Your answer should be an exact copy of every record.

Collected data entries:
########

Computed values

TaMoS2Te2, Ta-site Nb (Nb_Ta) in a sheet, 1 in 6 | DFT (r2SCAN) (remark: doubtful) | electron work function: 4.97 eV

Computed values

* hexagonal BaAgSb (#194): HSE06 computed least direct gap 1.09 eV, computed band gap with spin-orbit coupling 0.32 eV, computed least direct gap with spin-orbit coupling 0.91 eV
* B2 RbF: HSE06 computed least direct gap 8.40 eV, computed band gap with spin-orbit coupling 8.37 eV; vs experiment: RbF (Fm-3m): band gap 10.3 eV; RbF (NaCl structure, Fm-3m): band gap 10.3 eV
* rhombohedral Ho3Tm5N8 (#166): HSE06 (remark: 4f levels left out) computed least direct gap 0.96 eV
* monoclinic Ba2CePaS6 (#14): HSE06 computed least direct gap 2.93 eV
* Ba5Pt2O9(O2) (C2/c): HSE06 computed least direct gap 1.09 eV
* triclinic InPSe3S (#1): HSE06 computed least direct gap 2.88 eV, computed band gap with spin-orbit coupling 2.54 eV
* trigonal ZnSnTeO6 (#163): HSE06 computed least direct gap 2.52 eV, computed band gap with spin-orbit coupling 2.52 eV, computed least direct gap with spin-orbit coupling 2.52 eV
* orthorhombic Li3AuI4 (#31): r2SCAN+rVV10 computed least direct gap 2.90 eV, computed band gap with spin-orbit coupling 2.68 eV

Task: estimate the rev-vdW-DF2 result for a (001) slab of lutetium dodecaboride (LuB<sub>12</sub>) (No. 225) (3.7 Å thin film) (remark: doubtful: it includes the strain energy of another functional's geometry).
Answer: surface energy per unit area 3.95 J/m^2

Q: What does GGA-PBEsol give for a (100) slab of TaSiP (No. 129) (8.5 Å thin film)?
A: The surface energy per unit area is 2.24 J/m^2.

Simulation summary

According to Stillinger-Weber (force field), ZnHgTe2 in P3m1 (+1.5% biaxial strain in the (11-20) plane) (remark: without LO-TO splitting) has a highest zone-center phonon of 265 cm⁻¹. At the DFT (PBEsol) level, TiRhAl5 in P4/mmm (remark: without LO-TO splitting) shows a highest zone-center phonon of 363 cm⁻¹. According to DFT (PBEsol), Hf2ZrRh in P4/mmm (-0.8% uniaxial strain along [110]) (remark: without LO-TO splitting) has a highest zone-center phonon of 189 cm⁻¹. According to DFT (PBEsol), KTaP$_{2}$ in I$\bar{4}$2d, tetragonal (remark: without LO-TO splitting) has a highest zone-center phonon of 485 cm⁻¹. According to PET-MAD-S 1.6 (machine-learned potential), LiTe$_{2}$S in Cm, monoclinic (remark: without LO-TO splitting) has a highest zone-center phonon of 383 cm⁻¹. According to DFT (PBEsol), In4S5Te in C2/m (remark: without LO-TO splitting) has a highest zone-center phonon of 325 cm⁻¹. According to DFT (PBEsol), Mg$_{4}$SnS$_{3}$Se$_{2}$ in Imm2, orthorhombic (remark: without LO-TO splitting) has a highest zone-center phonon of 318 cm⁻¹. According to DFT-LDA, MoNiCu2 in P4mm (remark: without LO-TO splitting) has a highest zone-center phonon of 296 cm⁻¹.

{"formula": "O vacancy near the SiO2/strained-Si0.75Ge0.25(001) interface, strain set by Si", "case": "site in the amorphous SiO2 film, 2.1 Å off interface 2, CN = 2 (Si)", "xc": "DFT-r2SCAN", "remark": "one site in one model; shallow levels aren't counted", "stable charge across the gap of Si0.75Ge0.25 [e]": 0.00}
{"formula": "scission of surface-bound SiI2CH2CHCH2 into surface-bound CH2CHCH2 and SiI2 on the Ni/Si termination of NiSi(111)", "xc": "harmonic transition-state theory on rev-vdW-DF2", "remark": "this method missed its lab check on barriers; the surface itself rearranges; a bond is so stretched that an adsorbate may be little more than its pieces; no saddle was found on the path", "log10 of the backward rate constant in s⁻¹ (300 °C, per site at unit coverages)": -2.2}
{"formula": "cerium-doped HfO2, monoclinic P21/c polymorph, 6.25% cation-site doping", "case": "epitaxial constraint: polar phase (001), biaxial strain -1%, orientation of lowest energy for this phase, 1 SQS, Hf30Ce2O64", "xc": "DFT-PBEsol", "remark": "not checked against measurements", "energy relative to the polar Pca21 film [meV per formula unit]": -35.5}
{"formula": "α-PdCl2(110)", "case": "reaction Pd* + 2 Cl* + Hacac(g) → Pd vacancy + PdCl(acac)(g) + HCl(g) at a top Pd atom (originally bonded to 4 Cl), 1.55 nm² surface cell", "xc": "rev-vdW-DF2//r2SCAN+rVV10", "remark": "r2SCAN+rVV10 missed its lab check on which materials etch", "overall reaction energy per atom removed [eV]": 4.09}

########

SOLUTION TO THIS TASK >>
Computed values

TaMoS2Te2, Ta-site Nb (Nb_Ta) in a sheet, 1 in 6 | DFT (r2SCAN) (remark: doubtful) | electron work function: 4.97 eV

Computed values

* hexagonal BaAgSb (#194): HSE06 computed least direct gap 1.09 eV, computed band gap with spin-orbit coupling 0.32 eV, computed least direct gap with spin-orbit coupling 0.91 eV
* B2 RbF: HSE06 computed least direct gap 8.40 eV, computed band gap with spin-orbit coupling 8.37 eV; vs experiment: RbF (Fm-3m): band gap 10.3 eV; RbF (NaCl structure, Fm-3m): band gap 10.3 eV
* rhombohedral Ho3Tm5N8 (#166): HSE06 (remark: 4f levels left out) computed least direct gap 0.96 eV
* monoclinic Ba2CePaS6 (#14): HSE06 computed least direct gap 2.93 eV
* Ba5Pt2O9(O2) (C2/c): HSE06 computed least direct gap 1.09 eV
* triclinic InPSe3S (#1): HSE06 computed least direct gap 2.88 eV, computed band gap with spin-orbit coupling 2.54 eV
* trigonal ZnSnTeO6 (#163): HSE06 computed least direct gap 2.52 eV, computed band gap with spin-orbit coupling 2.52 eV, computed least direct gap with spin-orbit coupling 2.52 eV
* orthorhombic Li3AuI4 (#31): r2SCAN+rVV10 computed least direct gap 2.90 eV, computed band gap with spin-orbit coupling 2.68 eV

Task: estimate the rev-vdW-DF2 result for a (001) slab of lutetium dodecaboride (LuB<sub>12</sub>) (No. 225) (3.7 Å thin film) (remark: doubtful: it includes the strain energy of another functional's geometry).
Answer: surface energy per unit area 3.95 J/m^2

Q: What does GGA-PBEsol give for a (100) slab of TaSiP (No. 129) (8.5 Å thin film)?
A: The surface energy per unit area is 2.24 J/m^2.

Simulation summary

According to Stillinger-Weber (force field), ZnHgTe2 in P3m1 (+1.5% biaxial strain in the (11-20) plane) (remark: without LO-TO splitting) has a highest zone-center phonon of 265 cm⁻¹. At the DFT (PBEsol) level, TiRhAl5 in P4/mmm (remark: without LO-TO splitting) shows a highest zone-center phonon of 363 cm⁻¹. According to DFT (PBEsol), Hf2ZrRh in P4/mmm (-0.8% uniaxial strain along [110]) (remark: without LO-TO splitting) has a highest zone-center phonon of 189 cm⁻¹. According to DFT (PBEsol), KTaP$_{2}$ in I$\bar{4}$2d, tetragonal (remark: without LO-TO splitting) has a highest zone-center phonon of 485 cm⁻¹. According to PET-MAD-S 1.6 (machine-learned potential), LiTe$_{2}$S in Cm, monoclinic (remark: without LO-TO splitting) has a highest zone-center phonon of 383 cm⁻¹. According to DFT (PBEsol), In4S5Te in C2/m (remark: without LO-TO splitting) has a highest zone-center phonon of 325 cm⁻¹. According to DFT (PBEsol), Mg$_{4}$SnS$_{3}$Se$_{2}$ in Imm2, orthorhombic (remark: without LO-TO splitting) has a highest zone-center phonon of 318 cm⁻¹. According to DFT-LDA, MoNiCu2 in P4mm (remark: without LO-TO splitting) has a highest zone-center phonon of 296 cm⁻¹.

{"formula": "O vacancy near the SiO2/strained-Si0.75Ge0.25(001) interface, strain set by Si", "case": "site in the amorphous SiO2 film, 2.1 Å off interface 2, CN = 2 (Si)", "xc": "DFT-r2SCAN", "remark": "one site in one model; shallow levels aren't counted", "stable charge across the gap of Si0.75Ge0.25 [e]": 0.00}
{"formula": "scission of surface-bound SiI2CH2CHCH2 into surface-bound CH2CHCH2 and SiI2 on the Ni/Si termination of NiSi(111)", "xc": "harmonic transition-state theory on rev-vdW-DF2", "remark": "this method missed its lab check on barriers; the surface itself rearranges; a bond is so stretched that an adsorbate may be little more than its pieces; no saddle was found on the path", "log10 of the backward rate constant in s⁻¹ (300 °C, per site at unit coverages)": -2.2}
{"formula": "cerium-doped HfO2, monoclinic P21/c polymorph, 6.25% cation-site doping", "case": "epitaxial constraint: polar phase (001), biaxial strain -1%, orientation of lowest energy for this phase, 1 SQS, Hf30Ce2O64", "xc": "DFT-PBEsol", "remark": "not checked against measurements", "energy relative to the polar Pca21 film [meV per formula unit]": -35.5}
{"formula": "α-PdCl2(110)", "case": "reaction Pd* + 2 Cl* + Hacac(g) → Pd vacancy + PdCl(acac)(g) + HCl(g) at a top Pd atom (originally bonded to 4 Cl), 1.55 nm² surface cell", "xc": "rev-vdW-DF2//r2SCAN+rVV10", "remark": "r2SCAN+rVV10 missed its lab check on which materials etch", "overall reaction energy per atom removed [eV]": 4.09}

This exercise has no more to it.